“A novel, insightful and provocative foray into the abilities, capacities and limits of corporate power on the one hand and public power and capacities on the other hand. Eckert offers new and refine insights on core issues in the theories of public and private interest regulation.”
—David Levi Faur, Hebrew University of Jerusalem, Israel
“This impressive book breaks important ground in the regulatory governance literature by bringing in a fresh corporate perspective. Based on a set of fascinating case studies of European regulation, Eckert compellingly unpacks key facets of corporate power. A must-read for regulation scholars who often neglect the targets of regulation!”
—Burkard Eberlein, York University, Canada
“This book offers systematic and empirically fascinating insights into the regulatory power of corporations which unfolds outside the traditional political arenas. Its policy effects have important implications for the target groups of regulation, the general public, and the democratic political process as such. The conceptualization and use of rich empirical sources make for a compelling read.”

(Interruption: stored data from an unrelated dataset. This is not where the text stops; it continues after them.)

## CuGaSeS [I2₁2₁2₁, No. 24], aluminum dopant on a gallium site
an ML model of the study of a defect (r2SCAN, against HSE06's band edges) results
remark: further charges may be stable
E_f(defect) at EF = (EV + EC)/2 for the most favorable chemical potentials: 0.0 eV

## ScAlCO [P63mc], B on C's site, in the growth that favours it most
ML-r2SCAN with HSE06 band edges results
remark: further charges may be stable
E_form (EF at midgap): 1.9 eV

## MgP3 [P-1], Ag on P's site, in the growth that favours it most
ML-r2SCAN with HSE06 band edges results
remark: further charges may be stable
E_form (EF at midgap): 1.9 eV

## LuBiO₃ [C2/c, No. 15], fluorine dopant on an oxygen site, in the growth that favours it most
ML-r2SCAN with HSE06 band edges results
remark: further charges may be stable
E_form (EF at midgap): 0.0 eV

## InSe [R3m], Br on Se's site, in the growth that favours it most
ML-r2SCAN+rVV10 with HSE06 band edges results
remark: further charges may be stable
E_form (EF at midgap): 0.6 eV

## Ta₂O₅ [C2/c, No. 15], chlorine dopant on an oxygen site, in the growth that favours it most
ML-r2SCAN with HSE06 band edges results
remark: further charges may be stable
E_form (EF at midgap): 0.0 eV

## Al₂SbAs [I4̄2d, No. 122], magnesium dopant on an aluminum site
an ML model of the study of a defect (r2SCAN+rVV10, against HSE06's band edges) results
remark: further charges may be stable
E_f(defect) at EF = (EV + EC)/2 for the most favorable chemical potentials: 0.4 eV

## In₂S₃ [I4₁/amd, No. 141], zinc dopant on an indium site, in the growth that favours it most
ML-r2SCAN with HSE06 band edges results
remark: further charges may be stable
E_form (EF at midgap): 0.9 eV

## Sr₆CaHf(BO₃)₆ [R3̄, No. 148], terbium dopant on a calcium site, in the growth that favours it most
ML-r2SCAN with HSE06 band edges results
remark: further charges may be stable
E_form (EF at midgap): -0.7 eV

## Cd₃ZnTe₄ [P4̄3m, No. 215], calcium dopant on a zinc site, in the growth that favours it most
ML-r2SCAN+rVV10 with HSE06 band edges results
remark: further charges may be stable
E_form (EF at midgap): 0.9 eV

## SbS₃N [Pnma, No. 62], zinc dopant on a sulfur site, in the growth that favours it most
ML-r2SCAN+rVV10 with HSE06 band edges results
remark: further charges may be stable
E_form (EF at midgap): 2.2 eV

## SnGa₂Se₆ [Cmce, No. 64], tin vacancy defect, in the growth that favours it most
ML-r2SCAN with HSE06 band edges results
remark: further charges may be stable
E_form (EF at midgap): 1.3 eV

## Rb₂ZrBi₂ [Ibam, No. 72], silicon dopant on a bismuth site
an ML model of the study of a defect (r2SCAN+rVV10, against HSE06's band edges) results
remark: further charges may be stable
E_f(defect) at EF = (EV + EC)/2 for the most favorable chemical potentials: 1.0 eV

## KRa2YTe4 [Cmmm], Te vacancy
an ML model of the study of a defect (r2SCAN+rVV10, against HSE06's band edges) results
remark: further charges may be stable
E_f(defect) at EF = (EV + EC)/2 for the most favorable chemical potentials: 0.1 eV

## Cu₂HgIn₂S₅ [Cm, No. 8], copper vacancy defect, in the growth that favours it most
ML-r2SCAN with HSE06 band edges results
remark: further charges may be stable
E_form (EF at midgap): 0.3 eV

## Ra₃Te₂O₉ [P6₃/mmc, No. 194], potassium dopant on a radium site
an ML model of the study of a defect (r2SCAN, against HSE06's band edges, with one trapped carrier's self-interaction removed) results
remark: further charges may be stable
E_f(defect) at EF = (EV + EC)/2 for the most favorable chemical potentials: 0.5 eV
Estimates, from a fitted model

For each compound: ML-estimated melting point [K]; ML-estimated volume per atom V₀ [Å³/atom]
Cs₄CuGe₂I₂Cl₁₂: 580, 32.4
Ag₆ZnCl₈: 650, 23.0
Sm₂₆In₉Co₈: 1000, 26.8
Cs₃CuBr₅: 750, 38.5
SiAu₂: 990, 16.72
Nd₃TcO₈: 2000, 13.68
SnAs2: 810, 23.0
Ba₂GeO₄ (P2₁/c, No. 14): 1900, 17.08
Rb₃YbCl₆: 1000, 33.9
Ga₅Au: 500, 18.40
Mn₂.₆₇Ni₁.₃₃: 1400, 12.71
ScSn: 1700, 23.2
La₂SeCl₄: 1200, 26.2
TlCdI₃: 630, 36.6
FCl: 180, 20.0
As₄Eu₉Se₁₅: 1300, 27.7
CBr₃: 270, 28.8
YPd (Cmcm): 1600, 21.9
GdAl: 1500, 24.3
Cs3PrBr6: 1000, 43.3
Mn5Sn3 (P63/mcm): 1200, 17.54
KCaF3 (Pm-3m): 1400, 16.84
Y₂Se₃ (P2₁/m, No. 11): 1900, 27.6
K₂Se₅ (P2₁2₁2₁, No. 19): 610, 30.1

Estimates, from a fitted model

For each compound: ML-estimated lattice constant c [Å]; ML-estimated bulk modulus [GPa]; ML-estimated highest zone-centre phonon frequency [cm-1]
tetragonal Ba2Ca0.9Cu1.94Hg0.2O8Tl1.96 (I4/mmm) | 27.47 110 610
rhombohedral K6Ca8V5O35 (R32) | 9.68 49.5 930
P63/mmc RbNiI3 | 7.73 15.6 210
I41/amd Yb0.96Tb0.04PO4 | 6.17 147 1100
tetragonal FeGeAg2Se4 (I-42m) | 11.23 53 270
rhombohedral Sb0.06As0.94 (R-3m) | 17.77 44.3 250
tetragonal Er2SbS2 (I4/mmm) | 14.48 58 310
I4/mmm Ba2Mn2Te2OF2 | 22.17 50.1 370
P42/mmc BaMg2H8Fe | 8.49 46.9 1800
trigonal Rb4SiSb6 (P-3) | 9.03 15.8 380
tetragonal Pt4V2Y (I4/mmm) | 6.94 194 270
I41/a RbFe(CN)4 | 10.05 24.6 2100
rhombohedral Cd0.58Mg0.42CO3 (R-3c) | 17.57 103 1400
tetragonal Cs2CrF4 (I4/mmm) | 14.75 27.0 470
tetragonal Na0.4Ag3.6H8N4 (I-4) | 8.29 28.5 2700
tetragonal NdAl1.4Co0.6Si2 (I4/mmm) | 12.78 101 420
R-3c Ba4PtS6 | 12.39 49.2 340
P-62m Ta0.98Nb0.02N0.81O0.13 | 6.06 302 710
tetragonal Ca2Mn3P2O2 (I4/mmm) | 16.39 77 510
tetragonal FeGa2.86Al0.14 (P4_2/mnm) | 6.33 99 360
tetragonal LiTaAg2S4 (I-42m) | 9.04 21.3 460
rhombohedral LiPt2S3 (R-3m) | 10.15 73 400
hexagonal Ni3Au2Sn4 (P6_3/mmc) | 8.74 113 240
tetragonal TmSi2Pt5 (I4/mmm) | 7.92 204 400
rhombohedral LiCd0.1Co0.9O2 (R-3m) | 16.72 156 610
P-62m LaPtPb | 4.461 94 150
tetragonal Nd2CoC2 (P4_2/mnm) | 8.33 111 830
P63/mmc HoCoP | 8.45 127 360
rhombohedral CsIO2 (R-3m) | 14.50 21.3 710
tetragonal LaZn2H7 (P4_12_12) | 8.86 47.2 1700
hexagonal KSn6V4 (P-6m2) | 6.93 59 290
tetragonal Ca2GdCu3O6 (P4/mmm) | 9.93 100 640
Learned estimates of DFT results for possibly hypothetical materials (not first-principles results).

tetragonal Al₂Ag₅Ni(100) slab in No. 123 / ML-RPBE / energy of hydrogen adsorption with the revised Perdew–Burke–Ernzerhof (RPBE) functional: -0.03 eV
PrAs in Fm-3m, (100) surface / ML-RPBE / energy of hydrogen adsorption with the revised Perdew–Burke–Ernzerhof (RPBE) functional: 0.70 eV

—Adrienne Héritier, European University Institute, Italy
This book takes a fresh look at corporate power in the regulatory process. It examines how corporations seek to prevent, shape, make or revoke regulation. The central argument is that in doing so, corporations utilise distinct power resources as experts, innovators and operators. By re-emphasising the proactive role of business, the book complements our acquired knowledge of policymakers’ capacity to put pressure on, or delegate power to private actors. Empirically, the book covers European consumer and environmental policies, and conducts case studies on the chemical, paper, home appliance, ICT and electricity industries. A separate chapter is dedicated to the assumption that Brexit will lead to an unprecedented result of EU regulation being lifted, and how this could put corporate power in regulation at risk. This book provides a new perspective on the policy implications of corporate power to scholars, students and practitioners alike.
Sandra Eckert is Assistant Professor of Politics in the European Multilevel System at Goethe University Frankfurt/Main, Germany. Sandra previously held positions at the Universities of Osnabrück and Berlin, and at the European University Institute in Florence. She has published widely on public policy and regulation with peer-reviewed, international publishers and journals.